SOURCE TEXT
⟨
ROTARY POWER (Watts = in-oz * RPM / 1351)------------------------
Start with the same HP definition but imagine you have a 1/16" radius pulley on a motor. On this pulley you have wound a string attached to a 1lb weight that you will be lifting. 1 oz-in of torque will do the job (1 oz-in with a 1/16" radius will exert a 1lb force on the string).
The pulley circumference is 2 * pi * radius or 0.3927". If you turn the shaft at 1RPM, you will be lifting the 1lb weight at a speed of 0.3927 IPM. We have a linear force and a velocity now.
Since we already calculated 1 Watt = 1lb * 530.831 IPM, all we have to do is divide 530.831 IPM by 0.3927 IPM to get 1351.747 as the answer.
1 Watt = 1 in-oz * 1 RPM / 1351.747 which means I should have rounded the denominator off as 1352 instead of 1351. Doesn't really matter since the result is off by only 0.06%.
This took 5 minutes to write which is about as long as it took to generate the equations in the first place using just two memorized definitions for power: 1HP = 746 Watts and 1 HP = 550 ft-lbs / sec.
I'm glad I paid attention in Mr. Long's physics class my senior year at Northwestern High School 45 years ago; you never know when you might need stuff later on in life. They certainly didn't teach this stuff to EE's in graduate school at Ohio State or UCLA.
Mariss
excellent explanation, that clears up a lot of questions i had. examples like this just can't be beaten. thanks!
⟩
EXERCISE INSTRUCTIONS
According to the source text on rotary power, how fast is the 1lb weight lifted when the shaft turns at 1RPM?

EXTRACTED DATA
⟨
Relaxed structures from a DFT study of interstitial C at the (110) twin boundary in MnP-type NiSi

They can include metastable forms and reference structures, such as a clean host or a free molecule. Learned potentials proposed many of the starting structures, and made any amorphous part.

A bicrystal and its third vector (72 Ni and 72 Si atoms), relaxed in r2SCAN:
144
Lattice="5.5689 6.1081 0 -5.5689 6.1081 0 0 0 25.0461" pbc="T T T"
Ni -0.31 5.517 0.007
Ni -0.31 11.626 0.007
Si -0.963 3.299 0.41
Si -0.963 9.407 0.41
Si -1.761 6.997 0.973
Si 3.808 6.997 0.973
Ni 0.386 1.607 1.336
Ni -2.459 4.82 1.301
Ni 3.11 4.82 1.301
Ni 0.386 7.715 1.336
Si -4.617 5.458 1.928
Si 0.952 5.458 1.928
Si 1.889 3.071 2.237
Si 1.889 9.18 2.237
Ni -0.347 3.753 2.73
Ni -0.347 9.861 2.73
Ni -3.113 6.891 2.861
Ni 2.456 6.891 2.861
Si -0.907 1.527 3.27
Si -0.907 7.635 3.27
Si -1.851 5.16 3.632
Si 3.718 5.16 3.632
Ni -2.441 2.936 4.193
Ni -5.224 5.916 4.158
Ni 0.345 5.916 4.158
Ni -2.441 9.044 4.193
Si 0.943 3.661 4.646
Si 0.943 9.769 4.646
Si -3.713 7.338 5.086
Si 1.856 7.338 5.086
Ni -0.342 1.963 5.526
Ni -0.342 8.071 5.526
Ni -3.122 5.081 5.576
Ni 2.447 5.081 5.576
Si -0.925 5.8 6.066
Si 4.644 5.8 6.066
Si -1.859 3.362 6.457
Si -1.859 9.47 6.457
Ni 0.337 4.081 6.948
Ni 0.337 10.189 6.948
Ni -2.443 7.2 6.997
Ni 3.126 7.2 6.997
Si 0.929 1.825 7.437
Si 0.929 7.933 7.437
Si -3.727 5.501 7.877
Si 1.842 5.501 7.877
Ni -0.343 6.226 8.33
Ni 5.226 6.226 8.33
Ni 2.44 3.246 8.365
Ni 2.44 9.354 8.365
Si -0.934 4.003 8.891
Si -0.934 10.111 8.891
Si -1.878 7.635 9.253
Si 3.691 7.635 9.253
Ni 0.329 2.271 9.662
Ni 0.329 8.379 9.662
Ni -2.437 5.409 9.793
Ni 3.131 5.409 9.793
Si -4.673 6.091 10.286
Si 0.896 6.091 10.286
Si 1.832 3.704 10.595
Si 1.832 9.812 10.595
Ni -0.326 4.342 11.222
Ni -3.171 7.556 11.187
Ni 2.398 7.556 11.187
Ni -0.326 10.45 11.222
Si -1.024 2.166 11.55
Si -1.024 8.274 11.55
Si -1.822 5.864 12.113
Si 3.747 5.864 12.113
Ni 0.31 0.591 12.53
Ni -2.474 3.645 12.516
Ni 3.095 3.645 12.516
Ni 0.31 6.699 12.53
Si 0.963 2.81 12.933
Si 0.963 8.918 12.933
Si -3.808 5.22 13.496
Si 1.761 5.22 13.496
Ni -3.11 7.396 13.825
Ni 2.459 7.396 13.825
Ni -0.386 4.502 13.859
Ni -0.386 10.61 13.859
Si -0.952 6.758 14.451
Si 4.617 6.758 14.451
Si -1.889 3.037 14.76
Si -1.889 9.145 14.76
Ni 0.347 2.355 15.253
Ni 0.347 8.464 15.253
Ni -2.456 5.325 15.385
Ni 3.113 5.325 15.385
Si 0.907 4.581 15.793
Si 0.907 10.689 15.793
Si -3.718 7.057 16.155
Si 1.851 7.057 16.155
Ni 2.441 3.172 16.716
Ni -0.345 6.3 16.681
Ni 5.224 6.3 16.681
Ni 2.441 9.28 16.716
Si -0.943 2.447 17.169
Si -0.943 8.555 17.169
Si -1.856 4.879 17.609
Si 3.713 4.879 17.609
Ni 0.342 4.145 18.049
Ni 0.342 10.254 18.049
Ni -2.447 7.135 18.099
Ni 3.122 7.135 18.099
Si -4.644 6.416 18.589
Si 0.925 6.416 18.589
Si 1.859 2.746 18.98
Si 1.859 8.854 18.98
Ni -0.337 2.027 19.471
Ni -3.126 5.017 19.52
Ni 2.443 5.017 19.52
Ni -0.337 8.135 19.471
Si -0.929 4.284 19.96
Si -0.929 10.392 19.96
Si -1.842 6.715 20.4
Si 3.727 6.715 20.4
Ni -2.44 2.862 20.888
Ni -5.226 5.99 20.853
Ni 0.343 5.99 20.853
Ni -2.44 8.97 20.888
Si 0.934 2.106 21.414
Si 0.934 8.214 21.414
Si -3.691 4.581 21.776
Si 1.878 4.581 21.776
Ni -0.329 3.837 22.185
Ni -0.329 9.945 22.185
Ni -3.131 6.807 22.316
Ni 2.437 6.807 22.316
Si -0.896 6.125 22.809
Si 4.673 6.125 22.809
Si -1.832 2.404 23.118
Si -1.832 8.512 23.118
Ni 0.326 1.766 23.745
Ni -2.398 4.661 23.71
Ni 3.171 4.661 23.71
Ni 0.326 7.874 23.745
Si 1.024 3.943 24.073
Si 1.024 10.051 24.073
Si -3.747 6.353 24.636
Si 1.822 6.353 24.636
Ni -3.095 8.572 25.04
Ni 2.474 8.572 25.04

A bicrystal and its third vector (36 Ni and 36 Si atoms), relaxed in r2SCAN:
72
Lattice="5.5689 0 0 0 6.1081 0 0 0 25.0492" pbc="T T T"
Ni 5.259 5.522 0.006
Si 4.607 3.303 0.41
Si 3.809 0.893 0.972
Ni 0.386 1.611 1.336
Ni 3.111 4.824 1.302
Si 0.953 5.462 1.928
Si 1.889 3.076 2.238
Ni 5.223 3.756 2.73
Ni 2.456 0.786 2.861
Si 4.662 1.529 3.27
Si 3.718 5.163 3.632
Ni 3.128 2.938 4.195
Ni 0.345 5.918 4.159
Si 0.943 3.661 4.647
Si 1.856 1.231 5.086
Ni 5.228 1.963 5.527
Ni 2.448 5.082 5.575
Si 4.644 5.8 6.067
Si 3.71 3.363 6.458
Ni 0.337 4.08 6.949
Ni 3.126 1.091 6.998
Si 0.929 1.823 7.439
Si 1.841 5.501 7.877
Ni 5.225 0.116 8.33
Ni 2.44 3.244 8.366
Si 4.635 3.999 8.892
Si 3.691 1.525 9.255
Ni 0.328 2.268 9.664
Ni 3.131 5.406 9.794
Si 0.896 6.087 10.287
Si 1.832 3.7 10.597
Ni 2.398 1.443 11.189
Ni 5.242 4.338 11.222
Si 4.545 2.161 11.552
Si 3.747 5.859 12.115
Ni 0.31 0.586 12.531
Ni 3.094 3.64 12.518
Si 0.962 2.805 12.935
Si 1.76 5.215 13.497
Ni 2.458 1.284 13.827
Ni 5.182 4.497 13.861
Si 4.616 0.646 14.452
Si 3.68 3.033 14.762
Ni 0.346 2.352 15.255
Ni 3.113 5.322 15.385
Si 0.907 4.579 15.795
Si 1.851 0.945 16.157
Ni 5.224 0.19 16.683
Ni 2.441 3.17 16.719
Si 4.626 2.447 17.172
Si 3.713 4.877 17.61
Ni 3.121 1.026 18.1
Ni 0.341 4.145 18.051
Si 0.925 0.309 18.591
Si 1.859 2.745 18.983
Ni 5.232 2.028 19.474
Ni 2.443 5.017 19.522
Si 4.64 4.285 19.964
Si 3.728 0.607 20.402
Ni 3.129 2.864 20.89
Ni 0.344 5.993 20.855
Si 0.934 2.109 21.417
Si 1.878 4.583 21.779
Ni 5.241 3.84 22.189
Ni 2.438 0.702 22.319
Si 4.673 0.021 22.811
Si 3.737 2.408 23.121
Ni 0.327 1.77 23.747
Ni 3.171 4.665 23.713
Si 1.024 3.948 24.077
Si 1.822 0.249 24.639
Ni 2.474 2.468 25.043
⟩
⟨
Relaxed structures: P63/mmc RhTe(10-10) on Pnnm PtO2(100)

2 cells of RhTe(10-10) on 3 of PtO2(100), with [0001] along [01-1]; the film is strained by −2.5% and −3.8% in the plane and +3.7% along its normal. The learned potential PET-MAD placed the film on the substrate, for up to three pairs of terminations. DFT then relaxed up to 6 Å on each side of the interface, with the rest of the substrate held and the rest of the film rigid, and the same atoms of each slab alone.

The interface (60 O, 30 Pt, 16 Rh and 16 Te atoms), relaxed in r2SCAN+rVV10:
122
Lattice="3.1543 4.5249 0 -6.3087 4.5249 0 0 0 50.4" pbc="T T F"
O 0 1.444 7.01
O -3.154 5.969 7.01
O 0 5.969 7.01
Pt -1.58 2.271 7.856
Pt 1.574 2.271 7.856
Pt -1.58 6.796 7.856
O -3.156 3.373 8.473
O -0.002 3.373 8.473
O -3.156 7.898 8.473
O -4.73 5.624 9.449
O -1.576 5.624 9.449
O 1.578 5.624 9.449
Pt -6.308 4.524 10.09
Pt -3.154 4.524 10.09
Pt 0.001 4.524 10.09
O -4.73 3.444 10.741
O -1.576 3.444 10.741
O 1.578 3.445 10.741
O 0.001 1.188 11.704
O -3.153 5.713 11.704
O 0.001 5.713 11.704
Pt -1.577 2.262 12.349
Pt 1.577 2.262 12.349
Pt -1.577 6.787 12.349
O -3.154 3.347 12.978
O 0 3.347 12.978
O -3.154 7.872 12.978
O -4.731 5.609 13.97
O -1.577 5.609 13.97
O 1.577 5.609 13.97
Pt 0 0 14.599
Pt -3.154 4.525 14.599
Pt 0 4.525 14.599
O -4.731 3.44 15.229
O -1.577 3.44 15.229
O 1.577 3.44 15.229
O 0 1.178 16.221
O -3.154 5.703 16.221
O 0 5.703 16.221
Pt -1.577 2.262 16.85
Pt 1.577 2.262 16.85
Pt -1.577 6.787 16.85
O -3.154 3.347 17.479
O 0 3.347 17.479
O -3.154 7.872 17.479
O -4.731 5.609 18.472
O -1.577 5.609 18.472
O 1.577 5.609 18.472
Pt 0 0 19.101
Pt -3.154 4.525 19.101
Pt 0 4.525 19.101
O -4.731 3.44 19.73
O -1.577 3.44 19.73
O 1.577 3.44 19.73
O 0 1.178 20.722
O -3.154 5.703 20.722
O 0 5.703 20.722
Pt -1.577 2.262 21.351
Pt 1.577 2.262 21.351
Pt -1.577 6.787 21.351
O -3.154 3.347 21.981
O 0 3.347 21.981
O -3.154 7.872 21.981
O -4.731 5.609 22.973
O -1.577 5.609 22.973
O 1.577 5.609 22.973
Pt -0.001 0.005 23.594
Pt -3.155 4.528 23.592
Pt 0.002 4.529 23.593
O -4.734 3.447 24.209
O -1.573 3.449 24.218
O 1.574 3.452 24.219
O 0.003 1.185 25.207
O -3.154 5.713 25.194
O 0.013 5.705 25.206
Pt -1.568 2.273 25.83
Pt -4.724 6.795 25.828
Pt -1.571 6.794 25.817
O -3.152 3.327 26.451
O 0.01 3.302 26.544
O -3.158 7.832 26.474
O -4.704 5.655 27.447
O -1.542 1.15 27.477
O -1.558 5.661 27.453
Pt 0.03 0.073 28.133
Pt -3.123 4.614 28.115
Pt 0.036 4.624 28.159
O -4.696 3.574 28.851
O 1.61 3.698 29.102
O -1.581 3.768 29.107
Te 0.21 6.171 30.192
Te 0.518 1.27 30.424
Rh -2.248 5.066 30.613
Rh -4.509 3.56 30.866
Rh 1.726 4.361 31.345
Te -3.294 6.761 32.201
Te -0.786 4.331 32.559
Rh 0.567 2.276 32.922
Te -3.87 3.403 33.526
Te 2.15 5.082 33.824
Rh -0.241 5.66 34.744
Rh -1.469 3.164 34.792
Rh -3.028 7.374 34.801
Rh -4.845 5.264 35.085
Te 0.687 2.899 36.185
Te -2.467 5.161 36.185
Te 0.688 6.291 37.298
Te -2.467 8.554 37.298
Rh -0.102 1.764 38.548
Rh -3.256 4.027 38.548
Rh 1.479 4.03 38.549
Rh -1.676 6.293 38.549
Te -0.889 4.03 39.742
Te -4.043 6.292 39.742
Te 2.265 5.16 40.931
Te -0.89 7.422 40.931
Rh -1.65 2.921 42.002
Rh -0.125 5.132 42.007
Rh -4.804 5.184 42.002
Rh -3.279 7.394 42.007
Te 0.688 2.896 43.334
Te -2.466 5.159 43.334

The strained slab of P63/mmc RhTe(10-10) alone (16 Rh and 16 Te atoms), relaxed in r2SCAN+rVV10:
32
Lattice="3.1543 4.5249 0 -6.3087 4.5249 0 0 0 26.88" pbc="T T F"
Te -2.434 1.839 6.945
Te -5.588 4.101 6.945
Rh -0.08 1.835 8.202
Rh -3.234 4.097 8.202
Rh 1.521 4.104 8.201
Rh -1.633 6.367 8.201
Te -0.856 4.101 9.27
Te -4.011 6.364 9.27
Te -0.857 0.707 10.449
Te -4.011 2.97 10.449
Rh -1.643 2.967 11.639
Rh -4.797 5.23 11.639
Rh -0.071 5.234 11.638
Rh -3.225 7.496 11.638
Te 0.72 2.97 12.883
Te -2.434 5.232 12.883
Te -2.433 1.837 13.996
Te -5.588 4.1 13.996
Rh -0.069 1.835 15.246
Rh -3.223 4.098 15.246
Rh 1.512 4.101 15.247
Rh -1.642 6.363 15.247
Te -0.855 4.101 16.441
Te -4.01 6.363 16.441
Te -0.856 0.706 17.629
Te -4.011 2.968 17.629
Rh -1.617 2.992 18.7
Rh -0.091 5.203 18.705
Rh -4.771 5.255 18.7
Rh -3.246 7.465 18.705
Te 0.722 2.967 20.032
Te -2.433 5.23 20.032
⟩
⟨
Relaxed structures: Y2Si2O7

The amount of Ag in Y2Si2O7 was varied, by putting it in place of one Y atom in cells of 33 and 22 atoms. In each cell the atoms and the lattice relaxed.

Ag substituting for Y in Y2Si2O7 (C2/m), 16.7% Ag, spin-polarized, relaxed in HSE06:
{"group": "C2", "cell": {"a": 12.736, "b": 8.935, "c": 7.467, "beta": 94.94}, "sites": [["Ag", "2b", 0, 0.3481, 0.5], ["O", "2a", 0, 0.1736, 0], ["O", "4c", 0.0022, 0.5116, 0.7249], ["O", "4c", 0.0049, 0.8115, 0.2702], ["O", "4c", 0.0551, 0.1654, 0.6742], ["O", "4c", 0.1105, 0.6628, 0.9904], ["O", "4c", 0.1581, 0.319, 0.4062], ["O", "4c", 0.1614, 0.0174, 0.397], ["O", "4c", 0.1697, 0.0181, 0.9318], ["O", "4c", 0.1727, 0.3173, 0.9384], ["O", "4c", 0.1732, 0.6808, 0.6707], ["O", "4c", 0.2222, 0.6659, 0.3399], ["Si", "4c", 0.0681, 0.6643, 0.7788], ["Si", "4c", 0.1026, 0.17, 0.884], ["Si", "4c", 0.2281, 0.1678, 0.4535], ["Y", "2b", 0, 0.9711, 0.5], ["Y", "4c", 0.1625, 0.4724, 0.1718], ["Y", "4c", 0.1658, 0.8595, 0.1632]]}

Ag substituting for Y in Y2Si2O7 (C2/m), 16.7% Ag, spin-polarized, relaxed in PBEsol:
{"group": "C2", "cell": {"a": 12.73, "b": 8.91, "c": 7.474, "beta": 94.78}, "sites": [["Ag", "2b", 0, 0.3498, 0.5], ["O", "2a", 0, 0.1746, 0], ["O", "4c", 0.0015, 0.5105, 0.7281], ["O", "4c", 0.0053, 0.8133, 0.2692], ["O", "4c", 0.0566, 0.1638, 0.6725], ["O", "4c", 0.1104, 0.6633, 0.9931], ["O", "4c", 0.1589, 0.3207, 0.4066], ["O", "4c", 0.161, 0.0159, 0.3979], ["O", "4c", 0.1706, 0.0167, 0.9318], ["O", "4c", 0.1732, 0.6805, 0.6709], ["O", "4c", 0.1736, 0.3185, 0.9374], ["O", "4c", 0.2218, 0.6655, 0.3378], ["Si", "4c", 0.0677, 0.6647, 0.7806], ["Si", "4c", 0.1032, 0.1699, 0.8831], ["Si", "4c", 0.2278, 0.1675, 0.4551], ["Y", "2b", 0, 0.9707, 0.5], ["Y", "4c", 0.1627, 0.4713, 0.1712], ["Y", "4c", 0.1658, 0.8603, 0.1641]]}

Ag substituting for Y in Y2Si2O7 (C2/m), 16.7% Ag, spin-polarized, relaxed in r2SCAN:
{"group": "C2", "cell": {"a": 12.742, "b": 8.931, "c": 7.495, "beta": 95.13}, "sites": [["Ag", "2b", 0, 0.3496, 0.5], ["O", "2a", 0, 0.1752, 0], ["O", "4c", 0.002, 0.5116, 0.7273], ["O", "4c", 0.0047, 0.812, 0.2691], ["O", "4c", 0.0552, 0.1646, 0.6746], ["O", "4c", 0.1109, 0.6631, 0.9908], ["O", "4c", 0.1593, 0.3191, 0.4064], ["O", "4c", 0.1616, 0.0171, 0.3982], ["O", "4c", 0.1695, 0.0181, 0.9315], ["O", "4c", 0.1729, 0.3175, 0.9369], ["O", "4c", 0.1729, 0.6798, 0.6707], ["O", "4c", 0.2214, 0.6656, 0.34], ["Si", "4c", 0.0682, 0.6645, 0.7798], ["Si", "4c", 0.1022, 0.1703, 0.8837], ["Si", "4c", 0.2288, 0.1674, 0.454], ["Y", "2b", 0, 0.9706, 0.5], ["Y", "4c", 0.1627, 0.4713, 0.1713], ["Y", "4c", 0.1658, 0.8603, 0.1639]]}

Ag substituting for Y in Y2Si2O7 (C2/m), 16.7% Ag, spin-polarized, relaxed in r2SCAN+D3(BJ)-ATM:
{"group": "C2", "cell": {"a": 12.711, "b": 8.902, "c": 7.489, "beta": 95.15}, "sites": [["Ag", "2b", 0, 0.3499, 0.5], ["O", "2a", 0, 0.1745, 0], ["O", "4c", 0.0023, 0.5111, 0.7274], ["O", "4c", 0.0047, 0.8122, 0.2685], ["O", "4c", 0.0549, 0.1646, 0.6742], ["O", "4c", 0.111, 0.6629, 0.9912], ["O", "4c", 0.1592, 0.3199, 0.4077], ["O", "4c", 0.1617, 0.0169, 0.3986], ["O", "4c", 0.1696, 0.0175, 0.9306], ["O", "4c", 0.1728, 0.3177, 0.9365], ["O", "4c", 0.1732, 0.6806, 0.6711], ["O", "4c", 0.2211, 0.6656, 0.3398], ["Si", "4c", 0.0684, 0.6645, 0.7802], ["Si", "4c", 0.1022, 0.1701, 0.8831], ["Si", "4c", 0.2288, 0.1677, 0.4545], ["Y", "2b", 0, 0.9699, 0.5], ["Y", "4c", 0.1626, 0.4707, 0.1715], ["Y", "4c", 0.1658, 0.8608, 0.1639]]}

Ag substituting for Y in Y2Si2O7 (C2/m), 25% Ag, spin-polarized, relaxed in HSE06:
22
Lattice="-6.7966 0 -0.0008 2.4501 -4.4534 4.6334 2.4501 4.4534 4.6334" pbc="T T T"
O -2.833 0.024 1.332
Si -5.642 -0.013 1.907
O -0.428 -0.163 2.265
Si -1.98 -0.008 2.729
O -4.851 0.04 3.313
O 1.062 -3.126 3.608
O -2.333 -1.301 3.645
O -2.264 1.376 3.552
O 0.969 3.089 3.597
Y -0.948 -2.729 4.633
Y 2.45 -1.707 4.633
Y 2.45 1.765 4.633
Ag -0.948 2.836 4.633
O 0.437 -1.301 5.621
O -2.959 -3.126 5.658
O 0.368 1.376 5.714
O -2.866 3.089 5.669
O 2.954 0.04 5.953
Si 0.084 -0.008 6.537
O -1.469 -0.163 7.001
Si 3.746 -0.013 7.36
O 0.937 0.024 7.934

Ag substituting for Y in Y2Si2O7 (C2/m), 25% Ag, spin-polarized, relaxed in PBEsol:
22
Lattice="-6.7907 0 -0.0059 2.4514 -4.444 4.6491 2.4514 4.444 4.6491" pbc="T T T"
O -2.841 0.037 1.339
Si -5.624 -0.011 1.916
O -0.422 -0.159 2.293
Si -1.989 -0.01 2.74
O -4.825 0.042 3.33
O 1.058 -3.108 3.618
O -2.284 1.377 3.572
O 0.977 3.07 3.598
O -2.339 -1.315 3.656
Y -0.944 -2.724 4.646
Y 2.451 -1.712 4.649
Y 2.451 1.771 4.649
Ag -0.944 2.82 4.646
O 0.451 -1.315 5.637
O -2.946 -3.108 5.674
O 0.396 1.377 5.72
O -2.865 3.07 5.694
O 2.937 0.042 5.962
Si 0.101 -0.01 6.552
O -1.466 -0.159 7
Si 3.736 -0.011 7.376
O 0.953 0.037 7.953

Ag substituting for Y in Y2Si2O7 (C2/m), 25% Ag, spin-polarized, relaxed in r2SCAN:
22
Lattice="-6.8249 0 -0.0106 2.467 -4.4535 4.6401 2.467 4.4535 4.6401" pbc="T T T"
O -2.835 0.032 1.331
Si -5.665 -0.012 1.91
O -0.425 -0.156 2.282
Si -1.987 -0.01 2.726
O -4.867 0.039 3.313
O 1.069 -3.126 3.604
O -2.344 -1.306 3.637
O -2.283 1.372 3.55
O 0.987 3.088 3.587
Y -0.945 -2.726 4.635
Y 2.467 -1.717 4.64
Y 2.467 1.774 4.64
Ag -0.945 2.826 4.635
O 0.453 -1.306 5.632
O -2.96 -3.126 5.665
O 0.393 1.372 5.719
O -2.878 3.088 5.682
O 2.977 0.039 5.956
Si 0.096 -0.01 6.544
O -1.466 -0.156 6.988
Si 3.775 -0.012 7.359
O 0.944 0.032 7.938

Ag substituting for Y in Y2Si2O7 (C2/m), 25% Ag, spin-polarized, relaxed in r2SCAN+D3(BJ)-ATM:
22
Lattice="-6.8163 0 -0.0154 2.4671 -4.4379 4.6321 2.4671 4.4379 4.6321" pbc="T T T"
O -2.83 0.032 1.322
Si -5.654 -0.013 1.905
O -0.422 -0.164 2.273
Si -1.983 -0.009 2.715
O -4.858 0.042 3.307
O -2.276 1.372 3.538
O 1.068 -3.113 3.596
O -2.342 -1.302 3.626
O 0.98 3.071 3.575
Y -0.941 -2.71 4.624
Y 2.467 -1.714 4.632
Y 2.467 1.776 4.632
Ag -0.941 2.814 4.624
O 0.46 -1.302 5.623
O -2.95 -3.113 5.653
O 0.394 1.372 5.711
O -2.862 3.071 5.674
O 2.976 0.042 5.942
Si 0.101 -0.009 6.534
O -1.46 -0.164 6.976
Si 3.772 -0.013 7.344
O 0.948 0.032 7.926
⟩
SOLVED PROBLEM
The weight is lifted at a speed of 0.3927 IPM.